## Problem
Retype, exactly as they appear below, the lines between the line holding "At the DFT (PBE) level, FeNi2" and the line holding "At the LAK level, Mo2NbCN2", both ends included.

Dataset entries
Computed values

As measured, MnTe (P63/mmc) has a volume of 25.25 Å³/atom (diffraction). According to DFT (PBEsol), cubic manganese(II) telluride in Fm-3m (remark: not the ground state) has a cell volume per atom of 21.8 Å³ per atom.
At the DFT-LDA level, hexagonal VZrS2Te2 in P-6m2 (remark: doubtful) shows a heat of formation of -0.79 eV per atom.
According to PBE+D3(BJ), In3GaSe3S in P3m1 (at 2 GPa) has a harmonic average of the effective mass of holes over crystal directions of 0.148 m_0.
At the r2SCAN+rVV10 level, trigonal Ti2Te3 in P-31c (uniaxially strained by +1.6% along [0001]) shows a DOS near EF (about ±0.4 eV) of 0.751 states/eV per atom.
Measurements on Ba2YNbO6 (Fm-3m) find a band gap of 3.8 eV (powder, diffuse reflectance). At the GW (G0W0@PBE) level, cubic BYNO in Fm-3m shows a theoretical minimum direct energy gap of 4.386 eV.
According to DFT (PBE), orthorhombic TmMnCu5 in Pnma has a cell volume per atom of 14.7 Å³ per atom.
Experiment gives unstrained Sr2SnO4 (Cmce) an optical gap of 4.6 eV (roughly, at an unstated temperature, by optical absorption). According to B3LYP, Ruddlesden-Popper strontium orthostannate in I4/mmm (+1% biaxial strain parallel to (100)) has a theoretical minimum direct energy gap of 5.107 eV.
According to DFT (r2SCAN), tetragonal Cs2HgInBr6 in P4/mmm (remark: doubtful: it includes the strain energy of another functional's geometry) has a heat of formation of -1.42 eV per atom.
According to DFT (PBE), trigonal ordered Cd0.75Hg0.25S0.75Se0.25 in P3m1 has a cell volume per atom of 27.2 Å³ per atom.
At the DFT (PBE) level, FeNi2 in I4/mmm shows a heat of formation of -0.06 eV per atom.
At the LAK level, Mo2NbCN2 in Pm (remark: doubtful: it includes the strain energy of another functional's geometry) shows a heat of formation of -0.48 eV per atom.
According to DFT (PBE), cubic V6PtSi in Pm-3 (-1.5% biaxial strain parallel to (001)) (remark: without LO-TO splitting) has an ω_max(Γ) of 340 cm-1.
According to PET-OMAD-S (machine-learned potential), triclinic ordered MgSn0.25Ge0.25Si0.5N2 in P1 has a cell volume per atom of 11.7 Å³ per atom.
At the DFT (PBE) level, monoclinic ordered Si0.5Ge2.5N4 in Pm ([010], [001] shear strain component = +2.25%) shows an electron effective mass of 0.27 m_0.
In experiments on FeS2 (Pa-3), the volume is 13.24 Å³/atom (diffraction). At the BLYP level, iron pyrite (FeS2) shows a cell volume per atom of 14.2 Å³ per atom.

## Written solution
At the DFT (PBE) level, FeNi2 in I4/mmm shows a heat of formation of -0.06 eV per atom.
At the LAK level, Mo2NbCN2 in Pm (remark: doubtful: it includes the strain energy of another functional's geometry) shows a heat of formation of -0.48 eV per atom.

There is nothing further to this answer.